» WHAT YOU WILL DO:
List the title and date of every other MOORLACH UPDATE to which the Moorlach update on marking to market refers the reader, in order of appearance and leaving out its own heading.

» SUPPLIED TEXT:
___

MOORLACH UPDATE — Marking to Market — July 12, 2019

The Epoch Times used a quote of mine from earlier this year concerning the integrity of the state’s voter rolls (see MOORLACH UPDATE — Casting Shadows — January 4, 2019). I believe Orange County’s rolls are meticulously maintained by Registrar of Voters Neal Kelley. However, the piece below does raise concerns about some of the other 57 counties.

25th Anniversary Look Back

Twenty-five years ago, I wrote a letter to Assemblyman Curt Pringle with legislation suggestions. It was several pages long, so I’m providing it in segments. For the first segment, covering city investment policies, see MOORLACH UPDATE — Housing and Banking — July 4, 2019.

The second segment of my correspondence to Assemblyman Pringle focused on marking to market, as accounting misstatements occurred due to not accurately representing the actual market values in the audited financial statements of the County of Orange. The Wall Street Journal addressed this issue during the campaign(see MOORLACH UPDATE — Senate Bills 511, 584, 598, 496 and 640 — April 15, 2019). Here are three pertinent paragraphs from The Wall Street Journal piece:

Unlike mutual funds, pension funds, hedge funds and most other money managers, who have to recognize losses and gains in their portfolios as market prices move, Mr. Citron says he doesn’t have to mark his portfolio to market values.

“I can hold to maturity,” Mr. Citron says. “We don’t believe in taking paper losses and paper profits.” Hedge funds are unregulated private investment partnerships that wager huge sums in global currency, stock and bond markets in search of quick profits.

Mr. Moorlach says he isn’t impressed by Mr. Citron’s comment. “Mutual funds and everyone else marks to market, and if I’m county treasurer, I will mark investments to market,” Mr. Moorlach says. Not marking to market is just a way of concealing losses, he charges.

The Government Accounting Standards Board (GASB) would issue Statement 31 shortly after the County’s Chapter 9 bankruptcy filing to make sure the practice of reflecting accurate values of investments in comprehensive annual financial statements was observed (see MOORLACH UPDATE — GASB — July 21, 2011, MOORLACH UPDATE — We’re Out! Sort Of — July 2, 2017, and MOORLACH UPDATE — Carpool Christmas — December 6, 2014).

For more on GASB 31, see I take ownership of this GASB pronouncement, as I initiated the need for its issuance.

The second portion of the letter was extremely prescient (see sentences in bold) and is provided below:

In Orange County, the Treasurer has converted his Pool from what should be a money market mutual fund to an intermediate-term, highly leveraged, bond mutual fund. Any knowledgeable investor knows the amount of lost value that has recently occurred to these types of investments.

Awkwardly, Orange County’s Pool still reports like a money market fund. A money market has a net asset value of $1.00 per share. This makes a money market fund similar to a bank account. However, a mutual fund’s net asset value is based on the day’s closing values of the investments owned at the end of that day by the fund. We call this exercise “marking to market.”

The Orange County Pool has approximately $22 billion in cost basis purchased investments per its MoneyMax portfolio listing. The bond market has been crashing since mid-October of 1993. It is safe to say that his portfolio is down at least five percent and is probably down ten percent. This translates into a $2.2 billion book loss.

___

» DATA SHOWN:

0.8749], ["La", 0.6804, 0.2298, 0.807], ["O", 0.6718, 0.6293, 0.8503], ["La", 0.6726, 0.8813, 0.9345], ["O", 0.855, 0.7191, 0.5972], ["O", 0.674, 0.998, 0.8229], ["O", 0.4432, 0.4528, 0.6711], ["La", 0.2323, 0.6645, 0.6174], ["La", 0.426, 0.0627, 0.6221], ["O", 0.4502, 0.6543, 0.8235], ["La", 0.223, 0.4609, 0.8105], ["O", 0.9209, 0.6117, 0.8548], ["O", 0.7296, 0.8672, 0.8857], ["N", 0.271, 0.08, 0.6518], ["N", 0.1607, 0.4032, 0.7402], ["La", 0.0005, 0.309, 0.9377], ["N", 0.4218, 0.0576, 0.7975], ["O", 0.1267, 0.7979, 0.9639], ["La", 0.2055, 0.6347, 0.7472], ["N", 0.9655, 0.8376, 0.7999], ["O", 0.711, 0.2349, 0.7573], ["La", 0.2705, 0.7317, 0.9371]]}, "structure_after_r2scan": {"lattice_angstrom": [[9.567, 5.524, 0.0], [-9.567, 5.524, 0.0], [0.0, 0.0, 50.103]], "sites_fractional": [["Ga", 0.9981, 0.493, 0.5657], ["Ga", 0.172, 0.8328, 0.5647], ["Ga", 0.9967, 0.0083, 0.5615], ["Ga", 0.1706, 0.3388, 0.5618], ["Ga", 0.3567, 0.6742, 0.5601], ["Ga", 0.3306, 0.1669, 0.5585], ["Ga", 0.5091, 0.5032, 0.5617], ["Ga", 0.6435, 0.8193, 0.5592], ["Ga", 0.4994, 0.0006, 0.5532], ["Ga", 0.6646, 0.3369, 0.5518], ["Ga", 0.8377, 0.6826, 0.5605], ["Ga", 0.815, 0.1514, 0.5633], ["N", 0.1716, 0.6614, 0.5507], ["N", 0.3311, 0.9991, 0.547], ["N", 0.1653, 0.171, 0.5473], ["N", 0.3397, 0.4993, 0.5476], ["N", 0.4985, 0.8404, 0.5422], ["N", 0.4972, 0.3335, 0.5454], ["N", 0.6676, 0.6672, 0.5464], ["N", 0.8209, 0.9903, 0.5481], ["N", 0.6656, 0.17, 0.5457], ["N", 0.8361, 0.5062, 0.5493], ["N", 0.0094, 0.8429, 0.5486], ["N", 0.9927, 0.3246, 0.55], ["Ga", 0.1679, 0.6661, 0.5104], ["Ga", 0.3309, 0.9989, 0.5078], ["Ga", 0.1652, 0.1676, 0.5086], ["Ga", 0.3339, 0.4992, 0.5088], ["Ga", 0.4999, 0.8327, 0.5052], ["Ga", 0.4975, 0.3339, 0.507], ["Ga", 0.6666, 0.6665, 0.5081], ["Ga", 0.8316, 0.9984, 0.5091], ["Ga", 0.6682, 0.1662, 0.5065], ["Ga", 0.8375, 0.5042, 0.5084], ["Ga", 0.0027, 0.8361, 0.5094], ["Ga", 0.9992, 0.3321, 0.5101], ["N", 0.0, 0.5, 0.4954], ["N", 0.1667, 0.8333, 0.4954], ["N", 0.0, 0.0, 0.4954], ["N", 0.1667, 0.3333, 0.4954], ["N", 0.3333, 0.6667, 0.4954], ["N", 0.3333, 0.1667, 0.4954], ["N", 0.5, 0.5, 0.4954], ["N", 0.6667, 0.8333, 0.4954], ["N", 0.5, 0.0, 0.4954], ["N", 0.6667, 0.3333, 0.4954], ["N", 0.8333, 0.6667, 0.4954], ["N", 0.8333, 0.1667, 0.4954], ["Ga", 0.0, 0.5, 0.4563], ["Ga", 0.1667, 0.8333, 0.4563], ["Ga", 0.0, 0.0, 0.4563], ["Ga", 0.1667, 0.3333, 0.4563], ["Ga", 0.3333, 0.6667, 0.4563], ["Ga", 0.3333, 0.1667, 0.4563], ["Ga", 0.5, 0.5, 0.4563], ["Ga", 0.6667,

___

» TASK OUTPUT:
- Casting Shadows — January 4, 2019
- Housing and Banking — July 4, 2019
- Senate Bills 511, 584, 598, 496 and 640 — April 15, 2019
- GASB — July 21, 2011
- We’re Out! Sort Of — July 2, 2017
- Carpool Christmas — December 6, 2014